Gaussian process regression

I am trying to understand the practical implementation of the Gaussian process regression problem and some questions concerning a research paper.
A research paper, “Multi-View Stereo by Temporal Nonparametric Fusion” tries to solve the depth estimation of the input frames by temporally fusing the information from the previous frame by taking the output from the previous latent space encoding that is subjected to the Gaussian process.
Link to paper and code: Multi-View Stereo by Temporal Nonparametric Fusion | ICCV 2019Yuxin Hou, Juho Kannala, and Arno Solin

Initially distance between the poses are calculated with the help of pose distance measure D[P_i, P_j] = \sqrt(||t_i - t_j||^2+2/3(tr(I - R_i^TR_j)). Poses are defined with translation vector t and rotation vector R.

The distance D is used to construct the covariance funtion.
k[P, P'] = \gamma^2(1+\frac{\sqrt(3)D(P,P')}{l})exp(\frac{-\sqrt{3}D[P,P']}{l})

In order to share the temporal information between the frames indpendent GP priors to all values in z_i

z_j(t) = GP(0,k(P[t],P[t']))

y_{j,i} = z_j(t_i)+\epsilon_{j,i}, \epsilon_{j,i} = N(0, \sigma^2)

The model is trained in a batch of 4 in batch approach.


class GPlayer(nn.Module):

    def __init__(self):
        super(GPlayer, self).__init__()

        self.gamma2 = nn.Parameter(torch.randn(1), requires_grad=True).float()
        self.ell = nn.Parameter(torch.randn(1), requires_grad=True).float()
        self.sigma2 = nn.Parameter(torch.randn(1), requires_grad=True).float()

    def forward(self, D, Y):
        :param D: Distance matrix
        :param Y: Stacked outputs from encoder
        :return: Z: transformed latent space
        b,l,c,h,w = Y.size()
        Y = Y.view(b,l,-1).cpu().float()
        D = D.float()

        K = torch.exp(self.gamma2) * (1 + math.sqrt(3) * D / torch.exp(self.ell)) * torch.exp(-math.sqrt(3) * D / torch.exp(self.ell))
        I = torch.eye(l).expand(b, l, l).float()

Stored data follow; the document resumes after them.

Task: estimate the ML-HSE06 result for the (10-1) surface of La2CaSnO6 (P21/c) (from the bulk band edges).
Answer: ionization energy 6.62 eV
Predictions of a model fitted to DFT

Pb₃S(001) surface (Cmcm, orthorhombic) by ML-r²SCAN => directionally averaged tensile surface stress 0.15 N/m
MgWRu₂(110) surface (Fm3̄m, cubic) by ML-r²SCAN => directionally averaged tensile surface stress 3.14 N/m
{"compound": "orthorhombic FeGd₃O₆(010) surface", "space_group": "Cmc2₁", "method": "ML-RPBE", "adsorption energy of atomic chlorine at the GGA-RPBE level [eV]": -0.86}
{"compound": "Pt4Cu", "space_group": "C2/m", "system": "(101) surface", "method": "an ML model of the study of adsorption in HSE06+D4 (starting from r²SCAN's structures)", "E_ads of CO (HSE06+D4) [eV]": -2.21}
{"compound": "Mn", "space_group": "Fm-3m", "system": "(111) surface", "method": "ML-DFT-r2SCAN", "hydrogen adsorption energy calculated with the r²SCAN functional [eV]": -0.70}
{"compound": "cubic GaInLaY(110) surface", "space_group": "F-43m", "method": "ML-RPBE", "adsorption energy of atomic hydrogen at the GGA-RPBE level [eV]": -0.52}
{"compound": "trigonal B₃Cs₁₀Ga₄WZr(10-10) surface", "space_group": "P-3", "method": "ML-RPBE", "adsorption energy of atomic chlorine at the GGA-RPBE level [eV]": -2.20}
{"compound": "In2Ga38Co4As35", "space_group": "P1", "system": "(1-11) surface", "method": "ML-RPBE", "adsorption energy of atomic hydrogen at the GGA-RPBE level [eV]": -0.21}
{"compound": "cubic AlGeLiRh(111) surface", "space_group": "F-43m", "method": "ML-RPBE", "adsorption energy of atomic hydrogen at the GGA-RPBE level [eV]": -0.16}
{"compound": "rhombohedral S₃Sn(0001) surface", "space_group": "R-3m", "method": "an ML model of the study of adsorption in HSE06 (starting from r²SCAN+rVV10's structures)", "HSE06 adsorption energy of O [eV]": 2.37}
{"compound": "Cu2MgSiS4", "space_group": "Pmn21", "system": "(120) surface", "method": "an ML model of the study of adsorption in HSE06+D4 (starting from r²SCAN+rVV10's structures)", "S* adsorption energy ΔE_ads (hybrid DFT, HSE06+D4) [eV]": 0.76}
{"compound": "CsZn2InSe4", "space_group": "Pmc21", "system": "(120) surface", "method": "an ML model of the study of adsorption in HSE06+D4 (starting from r²SCAN+rVV10's structures)", "S* adsorption energy ΔE_ads (hybrid DFT, HSE06+D4) [eV]": 0.32}
{"compound": "Mg5NiPt4", "space_group": "P4/mmm", "system": "(101) surface", "method": "ML-DFT-r2SCAN", "chlorine adsorption energy calculated with the r²SCAN functional [eV]": -2.00}
{"compound": "tetragonal Si₂TmV₂(213) surface", "space_group": "I4/mmm", "method": "ML-RPBE", "adsorption energy of atomic oxygen at the GGA-RPBE level [eV]": -2.34}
Within ML-r²SCAN+rVV10, Mg3Al8Ag6Te12Se8 (I-4) is found to have a predicted band gap with spin-orbit coupling of 0.55 eV. Within ML-DFT-HSE06, Ba$_3$Ga$_{12}$PbO$_{23}$ (Pmn2$_1$) is found to have a predicted band gap with spin-orbit coupling of 3.77 eV.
formula; symmetry; method; remark; result
CaLaDyGe; F4̄3m, No. 216; ML-r2SCAN; -; ħω_p (intraband, unscreened) 3.21 eV
SrCa₂LaCu; P1, No. 1; ML-r2SCAN; -; reflectance at 550 nm 62.6 %
Sb₄₁Al₁₅Se₄₄ glass; -; ML-r²SCAN+rVV10; a learned potential made the glass; average atomic coordination 3.0
La₂MgPt₃As₄; P4̄m2, No. 115; ML-r2SCAN; -; DOS at the Fermi level (SOC included) 0.277 per eV per atom
Te(101̄0) (P3₁21) on MgSc₂S₄(110) (Fd3̄m); -; ML-r²SCAN+rVV10 with HSE06 band edges; -; CBO (Te − MgSc₂S₄) -0.46 eV
F-43m BN(110) on Pbca ZnAs(100); -; ML-r²SCAN+rVV10 with HSE06 band edges; -; CBO (BN − ZnAs) 2.20 eV
Ca₂HfTiAs₄; P2/m, No. 10; ML-r2SCAN; -; transverse acoustic velocity 2.99 km s⁻¹
Ba₂Ca₂LaBiTe₆; Pnma, No. 62; ML-r²SCAN+rVV10 shifted to the HSE06 gap; -; predicted onset–gap separation (E_onset − E_gap) 0.386 eV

        X = torch.linalg.solve(Y, K+torch.exp(self.sigma2)*I)

        Z = K.bmm(X)

        Z = F.relu(Z)

        return Z

My question is

  1. As stated in the paper (figure 2) to calculate the output z_i it takes in a. output of encoder b. previous latent space encoding c. camera pose.
    So my question is, by looking at the above implementation code, I can clearly understand the model takes in D and Y, but how the information from previous encoding output z_i is passed onto to calculate z_{i+1}. What I understood is that the information is passed onto the next frame encoder by taking the learned information stored in gamma2, ell, sigma2. Is my understanding is right?

  2. Framing of gaussian process as linear regression problem. In the implementation code the regression problem is framed as solving AX=B.
    i.e here B = Y and A = K+torch.exp(self.sigma2)*I. So, X = BA^{-1}. I am facing difficulty in understand how the Gaussian process regression is framed as solving AX = B. Also why did the author multiplied K with X i.e K.bmm(X)